The Berties were Tories, with a strong electoral interest in Westbury, where the Earls of Abingdon were lords of the manor. At the 1715 general election in January, a double return was made for the seat, with the mayor of Westbury returning two Tories, Bertie and Francis Annesley, and the constable returning two Whigs, George Evans and Charles Allanson, who had been sponsored by Lord Cowper to challenge the Bertie interest. The return for Bertie and Annesley was initially accepted on 28 March 1715 and they were declared elected, but on petition, a number of their voters were disenfranchised, and Evans (who had since been created Baron Carbery) and Allanson were declared elected on 1 June. At the 1722 election, Bertie's father James was returned with Annesley; Willoughby did not stand for Parliament again.

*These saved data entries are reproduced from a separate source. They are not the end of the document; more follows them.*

# ML estimates for possibly hypothetical materials (not simulated directly)

With ML-HSE06 with spin–orbit coupling, we obtain for GaAs/In0.5Al0.0625Ga0.4375P on Zn0.5Mg0.5Se(110) an estimated bandgap of GaAs of 0.87 eV.

With ML-HSE06 with spin–orbit coupling, we obtain for the junction between MgS$_{0.5}$Se$_{0.5}$ and Al$_{0.5625}$Ga$_{0.4375}$As on InP(001) an estimated bandgap of MgS$_{0.5}$Se$_{0.5}$ of 3.74 eV.

With ML-HSE06 with spin–orbit coupling, we obtain for the junction between Al$_{0.125}$Ga$_{0.875}$N and In$_{0.3125}$Al$_{0.6875}$N on AlN(0001) an estimated bandgap of Al$_{0.125}$Ga$_{0.875}$N of 3.54 eV.

Calculations on Al0.125Ga0.875P/GaAs on Ge(001) with ML-HSE06 with spin–orbit coupling yield an estimated bandgap of Al$_{0.125}$Ga$_{0.875}$P of 1.38 eV.

Calculations on the junction between In$_{0.6875}$Ga$_{0.3125}$As$_{0.8125}$P$_{0.1875}$ and In$_{0.8125}$Ga$_{0.1875}$As$_{0.6875}$P$_{0.3125}$ on GaP(001) with ML-HSE06 with spin–orbit coupling yield an estimated bandgap of In$_{0.6875}$Ga$_{0.3125}$As$_{0.8125}$P$_{0.1875}$ of 0.69 eV.

Calculations on the junction between Si$_{0.15625}$Ge$_{0.84375}$ and Si$_{0.75}$Ge$_{0.21875}$Sn$_{0.03125}$ on Ge(001) with ML-HSE06 with spin–orbit coupling yield an estimated bandgap of Si$_{0.15625}$Ge$_{0.84375}$ of 0.83 eV.

Calculations on the junction between AlSb and InP on InP(001) with ML-HSE06 with spin–orbit coupling yield an estimated bandgap of AlSb of 1.06 eV.

Calculations on the junction between In$_{0.3125}$Al$_{0.6875}$Sb and Cd$_{0.1875}$Mg$_{0.8125}$Te on CdTe(001) with ML-HSE06 with spin–orbit coupling yield an estimated bandgap of In$_{0.3125}$Al$_{0.6875}$Sb of 1.01 eV.

Calculations on the junction between In$_{0.5}$Al$_{0.0625}$Ga$_{0.4375}$As and GaAs$_{0.3125}$Sb$_{0.6875}$ on In$_{0.375}$Al$_{0.625}$As(001) with ML-HSE06 with spin–orbit coupling yield an estimated bandgap of In$_{0.5}$Al$_{0.0625}$Ga$_{0.4375}$As of 0.79 eV.

Calculations on Si0.03125Ge0.96875/In0.125Al0.75Ga0.125As0.75Sb0.25 on InP(001) with ML-HSE06 with spin–orbit coupling yield an estimated bandgap of Si$_{0.03125}$Ge$_{0.96875}$ of 0.310 eV.

Calculations on In0.1875Ga0.8125Sb/AlP0.1875Sb0.8125 on GaSb(110) with ML-HSE06 with spin–orbit coupling yield an estimated bandgap of In$_{0.1875}$Ga$_{0.8125}$Sb of 0.446 eV.

Calculations on the junction between Zn$_{0.625}$Cd$_{0.375}$Se$_{0.4375}$Te$_{0.5625}$ and Al$_{0.25}$Ga$_{0.75}$Sb on CdTe(001) with ML-HSE06 with spin–orbit coupling yield an estimated bandgap of Zn$_{0.625}$Cd$_{0.375}$Se$_{0.4375}$Te$_{0.5625}$ of 0.81 eV.

With ML-HSE06 with spin–orbit coupling, we obtain for the junction between InAs$_{0.625}$P$_{0.375}$ and InAs$_{0.375}$P$_{0.625}$ on In$_{0.75}$Al$_{0.25}$As(001) an estimated bandgap of InAs$_{0.625}$P$_{0.375}$ of 0.68 eV.

With ML-HSE06 with spin–orbit coupling, we obtain for the junction between Hg$_{0.1875}$Zn$_{0.625}$Cd$_{0.1875}$S$_{0.4375}$Se$_{0.5625}$ and Zn$_{0.4375}$Mg$_{0.5625}$S$_{0.6875}$Te$_{0.3125}$ on In$_{0.875}$Al$_{0.125}$As(001) an estimated bandgap of Hg$_{0.1875}$Zn$_{0.625}$Cd$_{0.1875}$S$_{0.4375}$Se$_{0.5625}$ of 1.30 eV.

He married Anna Maria Collins in August 1727 in Florence. They had nine children:
Willoughby succeeded his uncle as Earl of Abingdon in 1743. He remained a staunch Tory, as he declined to join the Oxfordshire association in defence of the Hanoverian succession during the Jacobite rising of 1745. In 1764, the trustees of his estate sold some of his manors in Oxfordshire: Wendlebury to Sir Edward Turner, 2nd Baronet, and Chesterton to George Spencer, 4th Duke of Marlborough. In Wiltshire, Marden was sold to George Willy and Patney to Robert Amor.